Chinese manufacturing keeps sliding

There’s no way to put a smiley face on the latest factory data from China.

The preliminary Caixin China Purchasing Managers’ Index continued to weaken in September for its sharpest contraction in 78 months. September’s index fell to 47 from the sector’s final PMI reading for August of 47.3. Any reading above 50 points to business growth, while anything below 50 signifies contraction.

The bearish signal from China’s factory sector caused Asian stocks to post their biggest single-day fall in a month on Wednesday. The Shanghai Composite Index fell 2.16%. A deeper China downturn is fueling fears that the global economy is losing steam.

Caixin said the index components also showed that manufacturing output also decreased in September at the fastest rate seen in 78 months.
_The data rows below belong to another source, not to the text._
hafnium(IV) silicate (Cmmm) | AM05 | lowest optical phonon at the zone centre (negative if imaginary): 147.1 cm⁻¹
Sr2CaO3 (P-3m1) | GGA-PBE | lowest optical phonon at the zone centre (negative if imaginary): 93.72 cm⁻¹ | mean electronic relative permittivity: 3.816 | long-wavelength refractive index (mean over directions): 1.953 | birefringence (extraordinary less ordinary index): 0.001
germanium(II) selenide, two-dimensional crystal, under an in-plane biaxial strain of +2% | LDA | lowest optical phonon at the zone centre (negative if imaginary): 70.98 cm⁻¹
In₂SeS (P3m1), 6 GPa | PET-OMAD-S+D3(BJ) (machine-learned potential) | lowest optical phonon at the zone centre (negative if imaginary): 24.92 cm⁻¹
K₂CuMnF₆ (Fm-3m) | MACE-MPA-0 (machine-learned potential) | lowest optical phonon at the zone centre (negative if imaginary): 30.40 cm⁻¹
Li₄AsH (I4₁/a), uniaxial [001] strain of -2.25% | r²SCAN+D3(BJ)-ATM | lowest optical phonon at the zone centre (negative if imaginary): 92.34 cm⁻¹ | mean electronic relative permittivity: 6.154 | long-wavelength refractive index (mean over directions): 2.481
CSiO₄ (Cmmm) | SevenNet-l3i5 (machine-learned potential) | lowest optical phonon at the zone centre (negative if imaginary): -124.8 cm⁻¹
GaLuO₃ (Imm2) | GGA-PBE | lowest optical phonon at the zone centre (negative if imaginary): -124.9 cm⁻¹
Cu₄NH (P-43m), +1.2% biaxial strain parallel to (001) | GGA-PBEsol | lowest optical phonon at the zone centre (negative if imaginary): 49.82 cm⁻¹
CuAu-ordered Ga₂PAs, -3% biaxial strain parallel to (001) | GGA-PBE | lowest optical phonon at the zone centre (negative if imaginary): 81.61 cm⁻¹
hcp yttrium (P6₃/mmc), uniaxial [11-20] strain of -0.75% | MEAM (force field) | lowest optical phonon at the zone centre (negative if imaginary): 97.12 cm⁻¹
HgZnSSe (P3m1) | r²SCAN | lowest optical phonon at the zone centre (negative if imaginary): 16.96 cm⁻¹
tantalum(IV) selenide, two-dimensional crystal | GGA-PBE | lowest optical phonon at the zone centre (negative if imaginary): 131.0 cm⁻¹
Fe3CoNi (R3m) | MACE-MPA-0 (machine-learned potential) | lowest optical phonon at the zone centre (negative if imaginary): 54.88 cm⁻¹
FePtCo6 (P4/mmm) | SevenNet-l3i5 (machine-learned potential) | lowest optical phonon at the zone centre (negative if imaginary): 68.82 cm⁻¹
Mg₄SSe₂Te (P3m1) | PET-MAD-S 1.6 (machine-learned potential) | lowest optical phonon at the zone centre (negative if imaginary): 38.99 cm⁻¹
rock-salt caesium iodide, +3% biaxial strain parallel to (001) | MACE-MPA-0 (machine-learned potential) | lowest optical phonon at the zone centre (negative if imaginary): 49.95 cm⁻¹
NbTa (P4/mmm) | AM05 | lowest optical phonon at the zone centre (negative if imaginary): 120.4 cm⁻¹
2H-WSSe, +1% biaxial strain parallel to (0001) | rev-vdW-DF2 | lowest optical phonon at the zone centre (negative if imaginary): 24.06 cm⁻¹
Ba₂ZrPbO₆ (Fm-3m) | optB88-vdW | lowest optical phonon at the zone centre (negative if imaginary): -102.1 cm⁻¹
MgSiO3 (Imm2) | rigid-ion Morse (force field) | lowest optical phonon at the zone centre (negative if imaginary): -107.8 cm⁻¹
Ag₂NiGeO₄ (Pmm2) | PET-OMat-S (machine-learned potential) (remark: doubtful: it relaxed to a cell whose proportions differ from the given one's by over 8%) | lowest optical phonon at the zone centre (negative if imaginary): 38.41 cm⁻¹
Co₃Au (Pm-3m) | PET-OMat-S (machine-learned potential) | lowest optical phonon at the zone centre (negative if imaginary): 94.61 cm⁻¹
RuNiSi₄ (R-3m) | MACE-MPA-0 (machine-learned potential) | lowest optical phonon at the zone centre (negative if imaginary): 59.26 cm⁻¹
Ge7Si3 (R3m) | GGA-PBEsol | lowest optical phonon at the zone centre (negative if imaginary): 46.97 cm⁻¹
InAlO3 (R3c), +2.25% biaxial strain in the (0001) plane, other dimensions held | GGA-PBEsol | lowest optical phonon at the zone centre (negative if imaginary): 138.3 cm⁻¹
IrSn₂ (Fm-3m), 2 GPa | PET-OMat-S (machine-learned potential) | lowest optical phonon at the zone centre (negative if imaginary): 141.2 cm⁻¹
BaCaZr2O6 (P4/mmm) | MACE-MPA-0 (machine-learned potential) | lowest optical phonon at the zone centre (negative if imaginary): -140.4 cm⁻¹
Ni2PCl (P-4m2), +3% biaxial strain in the (001) plane | GGA-PBE | lowest optical phonon at the zone centre (negative if imaginary): 110.5 cm⁻¹
CaSrF₂I₂ (R-3m) | PET-MAD-S 1.6+D3(BJ) (machine-learned potential) | lowest optical phonon at the zone centre (negative if imaginary): 17.57 cm⁻¹
WMoO₆ (P4mm), +0.75% biaxial strain parallel to (001) | GGA-PBE (remark: doubtful) | lowest optical phonon at the zone centre (negative if imaginary): -391.5 cm⁻¹
Al₂B₂N₂AsP (P-6m2), [11-20], [0001] shear strain component = +2.4% | PBE+D3(BJ) | lowest optical phonon at the zone centre (negative if imaginary): -101.2 cm⁻¹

New orders fell more sharply month-on-month in September than between July and August, and manufacturers continued to shed workers. Both input and output prices continued falling, indicating a lack of momentum for inflation.

“The principle reason for the weakening of manufacturing is tied to previous changes in factors related to external demand and prices,” said Dr. He Fan, chief economist and director of research at Caixin Insight Group, a financial data and analysis platform that complements Caixin Media’s news services.

But Fan points to hopeful signs that government stimulus measures are taking hold. “Fiscal expenditures surged in August, pointing to stronger government efforts on the fiscal policy front,” he said. “Patience may be needed for policies designed to promote stabilization to demonstrate their effectiveness.”

China devalued its currency last month to boost exports and growth. The central bank also cut interest rates for the fifth time since November. Asia Unhedged thinks regulators need to do more — much more to get the Chinese economy back on track.

The final PMI for September will be released on October 1.